- _REQUIRED WORK_:
According to the text about the Buggles below, in which city did Trevor Horn help build a recording studio in 1973?

- _GIVEN TEXT_:
※
The Buggles

The Buggles were a studio-based English new wave/art pop duo that scored a global hit in 1979 with “Video Killed the Radio Star,” of which the video became the first clip to air during MTV’s premier day of broadcast on August 1, 1981. The duo released two albums — between which they were briefly integrated into Yes — that are noted for the innovative production work of Trevor Horn, who would ultimately emerge as one of the industry’s foremost studio hands.

Members: Trevor Horn (bass, guitar, vocals), Geoffrey Downes (keyboards, percussion), Bruce Woolley (1977–78)

The Buggles formed in 1977 as a studio project between musicians Trevor Horn, Geoff Downes, and Bruce Woolley. All three played in the backing band of disco singer Tina Charles.

Horn (b. 1949) hailed from Hetton Le Hole, where he took up instruments as a child. He first played contrabass in emulation of his father, a one-time bassist in the Joe Clarke Big Band. At age 14, Horn played guitar in The Outer Limits, an R&B/beat band that specialized in Kinks covers. After getting sacked from a plastic bag factory, he got hired as a bassist for a nightly ballroom dance band.

In 1970, Horn moved to London and played in a Top 20 covers band for the BBC. He then did a one-year stint in Ray McVay’s big band and worked as a session musician on jingles. In 1973, he helped build a recording studio in Leicester, where he gained his first production credit on a Decca single by the Leicester City Football Club.

In 1976, Horn formed the jazz-rock band Tracks with future Shakatak drummer Roger Odell. That same year, he played bass in Northern Lights, a covers band that included keyboardist Geoff Downs and former 5000 Volts singer Tina Charles.

Downes (b. 1952), the son of an organist father and pianist mother, came from the unrecorded She’s French, where he played Fender Rhodes electric piano and Hammond organ alongside (future Fixx) drummer Jamie West-Oram.

When Charles launched her solo career, Horn and Downes joined her backing band, which also included musician Bruce Woolley. Her producer, Biddu, made use of backing tracks in a style that influenced Horn.

In 1977, Horn formed a studio band with Downes and Woolley, initially called The Bugs, inspired by the concept of studio bugs that emerge afterhours to chew on recording equipment. When someone quipped that The Bugs would never be as big as The Beatles, they altered the name to Buggles, a spoof on the Fab Four. Horn and Woolley believed that the concept pioneered by Kraftwerk, robot-made electronic music, would replace organic rock combos in the near future.
※
- _SUPPLIED RECORDS_:
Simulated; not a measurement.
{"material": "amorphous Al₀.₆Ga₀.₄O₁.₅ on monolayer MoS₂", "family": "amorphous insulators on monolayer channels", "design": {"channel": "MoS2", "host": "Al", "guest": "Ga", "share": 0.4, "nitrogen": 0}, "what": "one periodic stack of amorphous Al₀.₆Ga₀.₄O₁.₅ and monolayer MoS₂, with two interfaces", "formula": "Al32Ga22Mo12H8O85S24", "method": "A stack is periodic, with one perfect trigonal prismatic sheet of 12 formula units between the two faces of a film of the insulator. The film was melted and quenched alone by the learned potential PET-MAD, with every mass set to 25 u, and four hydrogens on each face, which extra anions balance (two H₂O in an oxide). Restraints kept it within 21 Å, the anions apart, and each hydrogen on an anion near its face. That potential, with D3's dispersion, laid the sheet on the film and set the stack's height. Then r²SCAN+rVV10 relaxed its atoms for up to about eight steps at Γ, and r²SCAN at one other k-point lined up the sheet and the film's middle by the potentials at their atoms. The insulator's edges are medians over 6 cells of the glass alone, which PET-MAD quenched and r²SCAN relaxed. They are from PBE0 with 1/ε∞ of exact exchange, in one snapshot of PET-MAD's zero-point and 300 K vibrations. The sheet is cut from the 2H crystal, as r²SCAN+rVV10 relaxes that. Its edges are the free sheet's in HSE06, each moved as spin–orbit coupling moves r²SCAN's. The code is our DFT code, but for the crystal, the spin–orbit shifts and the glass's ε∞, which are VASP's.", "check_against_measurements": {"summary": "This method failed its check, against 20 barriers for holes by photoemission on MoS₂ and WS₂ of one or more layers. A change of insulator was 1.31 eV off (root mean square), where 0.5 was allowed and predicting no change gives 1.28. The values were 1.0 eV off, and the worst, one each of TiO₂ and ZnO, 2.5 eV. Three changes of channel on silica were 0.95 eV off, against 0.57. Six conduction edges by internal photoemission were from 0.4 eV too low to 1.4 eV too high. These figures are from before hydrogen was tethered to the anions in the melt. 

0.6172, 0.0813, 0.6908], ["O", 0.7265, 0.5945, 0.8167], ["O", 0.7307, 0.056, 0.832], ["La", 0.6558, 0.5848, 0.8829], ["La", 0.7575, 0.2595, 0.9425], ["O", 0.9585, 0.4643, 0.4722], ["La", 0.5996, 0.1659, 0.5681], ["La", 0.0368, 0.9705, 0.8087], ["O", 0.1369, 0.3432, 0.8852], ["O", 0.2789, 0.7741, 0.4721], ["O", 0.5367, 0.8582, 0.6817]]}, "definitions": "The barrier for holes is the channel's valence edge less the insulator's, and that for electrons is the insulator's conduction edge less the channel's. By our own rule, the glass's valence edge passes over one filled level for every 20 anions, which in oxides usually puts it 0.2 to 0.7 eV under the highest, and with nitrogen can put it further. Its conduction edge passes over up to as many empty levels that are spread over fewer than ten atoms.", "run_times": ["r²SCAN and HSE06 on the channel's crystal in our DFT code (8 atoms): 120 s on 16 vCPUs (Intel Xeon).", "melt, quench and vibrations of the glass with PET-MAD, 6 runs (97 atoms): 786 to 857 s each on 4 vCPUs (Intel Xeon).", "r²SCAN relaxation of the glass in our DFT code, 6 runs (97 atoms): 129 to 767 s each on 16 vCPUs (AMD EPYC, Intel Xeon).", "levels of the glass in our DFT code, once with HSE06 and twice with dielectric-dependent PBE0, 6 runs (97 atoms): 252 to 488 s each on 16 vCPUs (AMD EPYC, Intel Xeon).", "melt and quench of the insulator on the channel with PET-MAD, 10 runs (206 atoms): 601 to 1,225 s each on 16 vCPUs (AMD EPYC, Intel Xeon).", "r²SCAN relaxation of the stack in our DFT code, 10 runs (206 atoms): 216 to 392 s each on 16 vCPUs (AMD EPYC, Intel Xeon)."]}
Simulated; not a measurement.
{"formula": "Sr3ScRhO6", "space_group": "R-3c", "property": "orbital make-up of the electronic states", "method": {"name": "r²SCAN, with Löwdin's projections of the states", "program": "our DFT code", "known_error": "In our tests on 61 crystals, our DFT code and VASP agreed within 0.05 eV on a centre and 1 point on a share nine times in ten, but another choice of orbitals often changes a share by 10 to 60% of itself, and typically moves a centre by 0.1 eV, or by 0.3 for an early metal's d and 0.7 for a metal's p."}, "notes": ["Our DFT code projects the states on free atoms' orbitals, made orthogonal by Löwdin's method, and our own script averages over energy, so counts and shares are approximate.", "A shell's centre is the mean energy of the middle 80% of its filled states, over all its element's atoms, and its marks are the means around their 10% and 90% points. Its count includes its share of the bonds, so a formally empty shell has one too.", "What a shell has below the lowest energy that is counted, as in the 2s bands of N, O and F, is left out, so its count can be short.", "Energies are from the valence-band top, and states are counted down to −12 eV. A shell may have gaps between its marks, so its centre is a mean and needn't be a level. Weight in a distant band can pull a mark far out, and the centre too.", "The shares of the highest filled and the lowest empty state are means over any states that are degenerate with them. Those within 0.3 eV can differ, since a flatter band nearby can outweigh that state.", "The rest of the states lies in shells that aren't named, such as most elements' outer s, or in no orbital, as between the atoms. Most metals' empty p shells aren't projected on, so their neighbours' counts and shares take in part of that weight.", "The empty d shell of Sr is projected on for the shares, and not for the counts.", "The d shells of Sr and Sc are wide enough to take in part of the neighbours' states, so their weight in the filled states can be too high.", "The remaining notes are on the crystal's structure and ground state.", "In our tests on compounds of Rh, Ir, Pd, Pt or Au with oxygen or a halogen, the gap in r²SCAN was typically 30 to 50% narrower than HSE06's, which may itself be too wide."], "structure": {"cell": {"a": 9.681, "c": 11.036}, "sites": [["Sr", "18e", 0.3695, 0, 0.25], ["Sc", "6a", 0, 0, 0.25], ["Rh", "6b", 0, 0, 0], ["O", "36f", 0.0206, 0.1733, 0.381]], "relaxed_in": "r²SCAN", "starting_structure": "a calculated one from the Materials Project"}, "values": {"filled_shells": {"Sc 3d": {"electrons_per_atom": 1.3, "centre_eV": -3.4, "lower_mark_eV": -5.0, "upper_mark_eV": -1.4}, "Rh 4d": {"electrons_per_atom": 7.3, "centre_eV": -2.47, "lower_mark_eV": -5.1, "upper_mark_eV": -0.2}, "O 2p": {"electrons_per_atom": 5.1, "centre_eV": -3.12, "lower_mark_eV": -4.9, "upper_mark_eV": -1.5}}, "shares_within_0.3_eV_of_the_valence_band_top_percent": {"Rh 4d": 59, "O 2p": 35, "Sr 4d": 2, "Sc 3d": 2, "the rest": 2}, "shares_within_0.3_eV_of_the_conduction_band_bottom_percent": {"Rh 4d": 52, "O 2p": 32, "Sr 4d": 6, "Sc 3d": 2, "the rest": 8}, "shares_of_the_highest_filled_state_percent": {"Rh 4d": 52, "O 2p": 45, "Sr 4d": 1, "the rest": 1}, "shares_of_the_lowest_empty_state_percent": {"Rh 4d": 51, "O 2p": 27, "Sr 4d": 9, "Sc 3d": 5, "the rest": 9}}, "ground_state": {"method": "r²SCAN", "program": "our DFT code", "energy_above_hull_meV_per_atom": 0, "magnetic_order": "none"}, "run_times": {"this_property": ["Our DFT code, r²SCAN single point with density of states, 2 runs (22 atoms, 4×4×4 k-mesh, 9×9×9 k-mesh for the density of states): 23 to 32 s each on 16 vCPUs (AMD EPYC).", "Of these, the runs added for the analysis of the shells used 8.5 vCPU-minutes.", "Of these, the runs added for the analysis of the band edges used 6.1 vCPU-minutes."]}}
※
- _SOLUTION TO THIS TASK_:
Leicester.